Inside the Capitol

Tuesday, August 02, 2005

8-12 Surrender

By JAY MILLER
Syndicated Columnist
SANTA FE -- As America continued the war, after dropping atom bombs on Hiroshima and Nagasaki, the Japanese high command was in turmoil and disarray.
On the evening of August 9, the day of the Nagasaki bombing, Emperor Hirohito unexpectedly called a meeting of the top six Japanese government officials.
This inner cabinet was equally divided. The peace faction wanted to accept the Potsdam Declaration and end the war. The war faction wanted four conditions attached to a surrender.
It insisted that the emperor system of government be retained, that Japan be allowed to try its own war criminals and disarm its own military and it insisted the Allies not occupy the homelands of Japan.
At the meeting, the emperor sat at the head of the table but, by custom, did not participate in discussions or decisions. The presiding officer was the prime minister, a member of the peace faction.
After three hours of discussion and the cabinet still hopelessly deadlocked at 3-3, Prime Minister Suzuki asked the emperor to break the tie. Gen. Anami, the war minister, loudly protested.
But Hirohito immediately rose and agreed that the Potsdam Declaration be accepted. "I cannot bear to see my innocent people struggle any longer," he said.
The prime minister had trumped the war party, even though that faction actually controlled the government through the threat of force. Hirohito immediately left the room. The cabinet agreed that the Potsdam Declaration would be accepted if the emperor's status could be preserved.
On August 10, President Harry Truman met with his war council to discuss the conditional surrender offer. The council agreed that retention of the emperor would be practical, since without his directive, the Japanese armies, scattered throughout the Pacific and Southeast Asia, would be unlikely to surrender. And the war needed to be ended before Russia advanced any further.
But allowing any conditions would not be popular with Congress or the American people. It was noted that Japan demanded and received unconditional surrender on Bataan and at Singapore.

THE PROBLEM:
Please check whether each statement agrees with the column on Japan's surrender above. Answer yes or no and give the deciding words in an exact quotation.
1. The prime minister belonged to the war faction.
2. Suzuki called on the emperor to settle the cabinet's deadlock.
3. Truman's war council considered it practical to keep the emperor.

DATA:
Machine-learning estimates for possibly hypothetical materials (not simulated directly)

[ML-r2SCAN] ZrMnNi2Ga2 in #216: sunlight absorbed by an opaque piece = 47.5 %
[ML-r2SCAN] Ba3Pt8Sr in R3m: interband ε2 (1 eV) = 14.1
[ML-r2SCAN] In3Os14NO7 in P63/mmc: interband ε2 (0.75 eV) = 28.9
[ML-r2SCAN] CuFIr6 in #123: interband ε2 (5 eV) = 6.00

ML-r²SCAN gives PdRhRu2Sc4 (R-3m, no. 166) an energy of formation of -0.84 eV/atom.

an ML model of a learned potential predicts that melt-quenched amorphous S0.73Sb0.16Si0.11 has a density of 2.72 g/cm³.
{"formula": "amorphous Al9Sb16Se51S24 (at.%)", "xc": "ML-r2SCAN meta-GGA", "remark": "a learned potential made the glass", "ε(0)": 14}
Estimates, from a fitted model

For each compound: ML-estimated band gap energy [electron-volts]; ML-estimated thermal conductivity [W/(m K)]; ML-estimated linear expansion coefficient [10⁻⁶ K⁻¹]; ML-estimated shear modulus μ [GPa]
Lu2Te3 (Fddd) 1.27 1.82 11.6 24
In3S(ClO2)3 4.12 1.90 18.2 17
InHg4As1.1Br4.9 2.24 0.335 28.9 9
C16H10Ag3P7S3 2.58 1.78 23.0 6.7
Mg0.01Zn0.99O 3.30 29.5 4.3 44
K2Ga3CuS6 2.44 1.23 17.6 19
Y0.9Dy0.1VO4 3.72 8.3 4.7 52
Zn0.91Hg0.09Te 1.79 2.98 8.0 22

Estimates, from a fitted model

For each compound: ML-estimated average volume per atom [Å³]; ML-estimated melting point T_m [K]; ML-estimated α_L [10⁻⁶/K]
Mg2 Sb1 Te5 Yb1 30.1, 1188, 15.2
SrSiF6 12.12, 886, 20.8
Bi8 Sb2 Se3 Te14 32.4, 850, 16.2
P1 Zn2 18.10, 1072, 15.0
ZrNi0.96B0.04 16.33, 1510, 10.1
Bi1 O7 Pd1 Ti1 W1 12.65, 1341, 7.3
Ag1 As2 Ga3 O2 17.24, 1270, 11.0
C6 Cs1 Fe1 N3 O3 19.30, 742, 14.7
Ca2 Pd1 Y1 29.9, 1049, 19.4
Cs1 H6 K2 N3 14.72, 530, 26.9
Er1 H2 O9 Rb1 S2 [P21/c] 13.19, 880, 22.9
CsTa(VO4)2 17.02, 1470, 8.3
Bi1 F1 O3 Te1 15.28, 988, 16.1
Al1 C6 Cl4 F4 N1 Se2 19.46, 408, 27.6
Cu2SrP2 17.07, 1380, 16.7
SSiO4 12.85, 680, 20.3
GeC5H3O5 11.55, 511, 25.3
V10H8O5 8.02, 1574, 11.5
HfCu4.7Ag0.3 13.39, 1376, 13.1
Ge3 Mg1 Rb2 Se8 29.5, 870, 19.9
H3 Li1 Mg1 9.34, 857, 19.3
Rh3 Sc1 Si4 14.31, 1844, 9.7
Sn2CBi2O6 16.40, 1066, 12.8
HgH2C 13.37, 363, 28.6
PrSb3Os [Pbcm] 24.1, 1553, 11.1
F3 H6 O3 S1 Se2 Te3 15.29, 456, 26.4
TbTeI7 43.0, 697, 30.2
Na0.8Ag0.2Li3SiO4 [I41/a] 10.35, 1216, 17.6
CsYO2 18.43, 2031, 12.8
FeH5C3BrO5 11.55, 549, 19.8
As4 H1 O12 V1 12.36, 970, 11.6
B4 Be3 Na6 O12 10.61, 1383, 16.4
Properties predicted by machine learning

Task: estimate the ML-r²SCAN+rVV10 with HSE06 band edges result for a film of cubic beryllium sulfide (100) on cubic barium stannate (110).
Answer: valence offset (film less substrate) 1.80 eV

Q: What does ML-r²SCAN+rVV10 with HSE06 band edges give for a film of cubic zirconium oxysulfide (100) on tetragonal tellurium dioxide (100)?
A: The valence offset (film less substrate) is 0.80 eV.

Estimates from a network trained on simulations for known or invented materials (not calculations):

compound	method	shortest distance across [Å]
trigonal PdTe$_{2}$(0001)/tetragonal RbAgO(101) interface	ML-r²SCAN+rVV10	3.20
Fm-3m NbN(100) on Pm-3m CsPbBr3(100)	ML-r²SCAN+rVV10	2.81
cubic Co(111)/hexagonal Pd$_{2}$Si(10$\bar{1}$0) interface	ML-r²SCAN+rVV10	2.31
cubic Ag(100)/hexagonal Zr(0001) interface	ML-r²SCAN+rVV10	2.79
tetragonal ZrO$_{2}$(101)/tetragonal CaCrO$_{4}$(110) interface	ML-r²SCAN+rVV10	2.13
orthorhombic Cs$_{2}$Se$_{3}$(010)/tetragonal BaHfN$_{2}$(001) interface	ML-r²SCAN+rVV10	3.06
cubic HfC(100)/tetragonal TaTe$_{4}$(100) interface	ML-r²SCAN+rVV10	2.68
TiSi$_{2}$(111) [Fddd]/orthorhombic BaAg$_{2}$(011) interface	ML-r²SCAN+rVV10	2.49
hexagonal TaS$_{2}$(0001)/tetragonal RuO$_{2}$(101) interface	ML-r²SCAN+rVV10	2.60
Pnma BeAl2O4(010) on R-3m GaGeTe(0001)	ML-r²SCAN+rVV10	3.05
trigonal Mg$_{4}$Nb$_{2}$O$_{9}$(0001)/tetragonal KN$_{3}$(100) interface	ML-r²SCAN+rVV10	2.15
cubic NaBr(110)/cubic KHgF$_{3}$(100) interface	ML-r²SCAN+rVV10	2.21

Machine-learning estimates for possibly hypothetical materials:

[ML-r2SCAN+rVV10] SrAg2AsS4 [I222], single S ↔ Ag site swap, charge: 0: energy to exchange two nearby atoms = 1.44 eV
[ML-r2SCAN] Pt4WC3 [P63/mmc]: shear modulus = 98 GPa
[ML-r2SCAN+rVV10] hexagonal zinc oxide (10-10) with a cubic scandium fluoride (110) overlayer, coincidence cell 4 (remark: this method failed a lab check): work of separation = 1.20 J/m²
[ML-r2SCAN with HSE06's shift] non-crystalline HfAlON (36 at.% Hf, 2.7 at.% Al, 31.9 at.% O and 29.4 at.% N) (remark: a learned potential made the glass; this method failed a lab check): predicted Tauc gap = 3.29 eV
[ML-r2SCAN+U] Lu2V2O7 [Fd-3m]: mean electron mass = 0.74 m_e
[ML-r2SCAN with HSE06 band edges] ScIn3 on 6H-SiC(0001) (remark: this method failed a lab check): electron barrier = 0.97 eV
[ML-r2SCAN] HoMoB4 [Pbam]: hole mass = 0.42 m_e
[ML-r2SCAN with HSE06 band edges] ordered Hf0.875Zr0.125O2 [P-1], manganese replacing hafnium, in the growth that favours it most (remark: further charges may be stable): formation energy with Fermi level in mid gap = 0.93 eV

| Compound | Theory | Remark | Total dielectric constant (electronic + ionic) |
|---|---|---|---|
| melt-quenched amorphous zirconium tin silicon oxide (Sn/(Zr+Sn+Si) = 0.13, Si/(Zr+Sn+Si) = 0.06) | ML-r²SCAN | a learned potential made the glass | 20.9 |
| amorphous Si50Zr33Mo17 oxide | ML-r²SCAN | a learned potential made the glass | 8.9 |
| melt-quenched amorphous Sn₀.₄La₀.₃₈Ge₀.₂₂Ox | ML-r²SCAN | a learned potential made the glass | 16.5 |
| melt-quenched amorphous Si₀.₆₈B₀.₂₅Li₀.₀₇Ox | ML-r²SCAN | a learned potential made the glass | 3.99 |
| melt-quenched amorphous Si₀.₄₇N₀.₃₇Nb₀.₀₉B₀.₀₇ (2.613 g/cc) | ML-r²SCAN | a learned potential made the glass | 13.3 |
| melt-quenched amorphous Hf₀.₆₅Si₀.₁₉Nb₀.₁₆Ox | ML-r²SCAN | a learned potential made the glass | 15.5 |
| melt-quenched amorphous SiGeOx (Si:Ge = 60:40) | ML-r²SCAN | a learned potential made the glass | 4.42 |
| amorphous K83Ba17 oxide | ML-r²SCAN | a learned potential made the glass | 12.0 |
| melt-quenched amorphous lithium oxynitride (LiO₀.₀₅₃N₀.₂₉₈) | ML-r²SCAN | a learned potential made the glass | 10.2 |
| melt-quenched amorphous Hf₀.₆₂Al₀.₂₉Sc₀.₀₉Ox | ML-r²SCAN | a learned potential made the glass | 16.4 |
| melt-quenched amorphous P₀.₆₇Zr₀.₃₃Ox | ML-r²SCAN | a learned potential made the glass | 8.1 |
| melt-quenched amorphous Al₀.₅Ta₀.₂₃Zr₀.₂₂Si₀.₀₅Ox | ML-r²SCAN | a learned potential made the glass | 13.5 |
| amorphous As24Te17S59 | ML-r²SCAN | a learned potential made the glass | 11.4 |
| melt-quenched amorphous Se₀.₆₉Ga₀.₁₉In₀.₁₂ | ML-r²SCAN | a learned potential made the glass | 14.0 |
| melt-quenched amorphous Zn₀.₃₆In₀.₃₃La₀.₃₁Ox | ML-r²SCAN | a learned potential made the glass | 18.3 |
| melt-quenched amorphous B₀.₄₆Hf₀.₃₈Al₀.₁₆Ox | ML-r²SCAN | a learned potential made the glass | 9.8 |
| melt-quenched amorphous Mn₀.₅₉Ca₀.₂₃Te₀.₁₈ | ML-r²SCAN | a learned potential made the glass | 15.1 |
| amorphous Ir85Al6Ga5B4 oxide | ML-r²SCAN | a learned potential made the glass | 13.3 |
| melt-quenched amorphous Zr₀.₄₈Al₀.₃₈Li₀.₁₄Ox | ML-r²SCAN | a learned potential made the glass | 16.1 |
| melt-quenched amorphous silicon titanium oxide (Ti/(Si+Ti) = 0.14) | ML-r²SCAN | a learned potential made the glass | 4.53 |
| melt-quenched amorphous S₀.₆₉As₀.₂Ga₀.₀₈Ge₀.₀₃ | ML-r²SCAN | a learned potential made the glass | 8.2 |
| melt-quenched amorphous Ti₀.₈₃Ba₀.₁₇Ox | ML-r²SCAN | a learned potential made the glass | 26.0 |
| melt-quenched amorphous Sn₀.₅Mg₀.₄₄Ga₀.₀₆Ox | ML-r²SCAN | a learned potential made the glass | 13.0 |
| melt-quenched amorphous S₀.₄₄Se₀.₃₉As₀.₁₇ | ML-r²SCAN | a learned potential made the glass | 7.39 |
ML estimates for known or invented materials (not simulated directly)

## CaYGa3O7 (Cmm2)
ML-r²SCAN results
mean electron mass: 0.4 m_e

## Cd2SiO4 (Fd-3m), interstitial Si
ML-HSE06 results
remark: further charges may be stable
transition level above valence band (+1/0): 3.1 eV

## EuY₈In₇O₂₄(-111) slab (P-1)
ML-r²SCAN results
surface energy: 1.2 J/m2

## rhombohedral PdCoO₂(0001)/cubic MnS(100) contact
ML-r²SCAN+rVV10 with HSE06 band edges results
remark: this method failed a lab check
electron barrier: 1.1 eV

## NaNO3 (R-3c)
ML-r²SCANh results
electronic permittivity: 2.2

## a-HfO₂ with a Ni₃Cu metal gate, interfacial oxygen 7 nm⁻²
ML-r²SCAN results
remark: a learned potential made the glass; this method failed a lab check
effective work function: 5.6 eV

## LiFeGe (P21/m)
ML-r²SCAN results
energy of formation: -0.1 eV/atom

## Al₀.₅Ga₀.₅As₀.₁₂₅Sb₀.₈₇₅/AlAs₀.₃₁₂₅P₀.₁₈₇₅Sb₀.₅ heterojunction, pseudomorphic on InAs(110)
ML-HSE06 with spin–orbit coupling results
remark: this method failed a lab check
electron barrier from the first layer into the second: -0.2 eV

Predictions of a model fitted to DFT for possibly hypothetical materials (not simulated directly)

ML-r2SCAN gives BaCu2F8 in No. 1 (remark: without LO-TO splitting) a highest phonon wavenumber at q = 0 (without LO–TO splitting) of 666 cm-1.
ML-r2SCAN predicts that Y3Cr2Ga5SiMo2S2 in No. 6 has an estimated E_gap of 0.00 eV.
ML-r2SCAN, quasi-harmonic to first order predicts that Fe4Ru3 in No. 166 has a r²SCAN orientation-averaged coefficient of linear thermal expansion at 300 K of 8.9 ppm/K.
ML-HSE06 + spin-orbit coupling gives the AlxGa1−xP (x = 0.5625)–InxGa1−xAs (x = 0.5625) heterointerface on GaAs(001) (remark: this method failed a lab check) a ΔE_v (first layer relative to the second layer) of -0.82 eV.
ML-r2SCAN gives CoAg3HgMo in No. 6 a shear elastic modulus of 33.0 GPa.
ML-r2SCAN+rVV10 with HSE06 band edges gives the cubic CaSe(100)/cubic NbRuSb(110) heterointerface a ΔE_v (film relative to the substrate) of -1.62 eV.
ML-r2SCAN predicts that Mo3La on an a-HfO2 substrate (remark: a learned potential made the glass; this method failed a lab check) has an EWF of 3.35 eV.
ML-r2SCAN+rVV10 with HSE06 band edges gives a N_i center in Cs2CoTiS4 in No. 70 (under the most favorable growth conditions for the defect) (remark: further charges may be stable) a ΔH_f (E_F = E_VBM + E_g/2) of 2.70 eV.
ML-r2SCAN+rVV10 predicts that S and Se on each other's sites in Ba2W2Se7S3 in P1 (charge: 0) has an energy cost of swapping two nearby atoms of 0.04 eV.
ML-r2SCAN predicts that Sr5Ag2O8 in I4/mmm has an incompressibility of 96 GPa.
ML-r2SCAN predicts that a single tin impurity atom in Ni in No. 225 has an impurity solution energy relative to its pure element of 0.05 eV.
ML-r2SCAN predicts that AgMo2SbO8 in No. 82 has a formation enthalpy of -1.69 eV/atom.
Ga8 Ir10 Pt3 Sb6 Sc5 (space group #156) was studied in ML-r2SCAN, where its bulk over shear modulus equals 2.55.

Crystal  Space group  Case  Functional  Remark  Result
La2InSn  Amm2, #38  (102) facet  ML-RPBE  -  DFT (RPBE) adsorption energy for O* -2.23 eV
amorphous Al58Si23La12Hf7 oxynitride with 46% N  -  -  ML-r2SCAN+rVV10  a learned potential made the glass  formation energy per atom (E_form) -2.35 eV/atom
SrTa6O16  Cm  at 300 K  ML-DFT-r2SCAN  -  κ_L (isotopically pure) 2.49 W/mK
Ni3Sb2Tl2  P63/mcm  (11-22) surface  ML-RPBE  -  DFT (RPBE) adsorption energy for O* 0.88 eV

Machine-learning estimates (not first-principles results):

With ML-r²SCAN, we obtain for Ca2La3ZnGe4 (P-4m2) an rms Fermi velocity ⟨v_F²⟩^(1/2) of 2.93 ×10⁵ m/s.
Calculations on Y2Co (No. 139) with ML-r2SCAN+rVV10 yield an rms Fermi velocity ⟨v_F²⟩^(1/2) of 3.63 ×10⁵ m/s.
Calculations on La14Fe14CoCu14Ru8 (C2/c) with ML-r²SCAN yield an rms Fermi velocity ⟨v_F²⟩^(1/2) of 1.86 ×10⁵ m/s.
With ML-r²SCAN, we obtain for Ti4Co2N (No. 227) an rms Fermi velocity ⟨v_F²⟩^(1/2) of 1.37 ×10⁵ m/s.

SOLVED PROBLEM:
1. No: "the prime minister, a member of the peace faction."
2. Yes: "Prime Minister Suzuki asked the emperor to break the tie."
3. Yes: "The council agreed that retention of the emperor would be practical".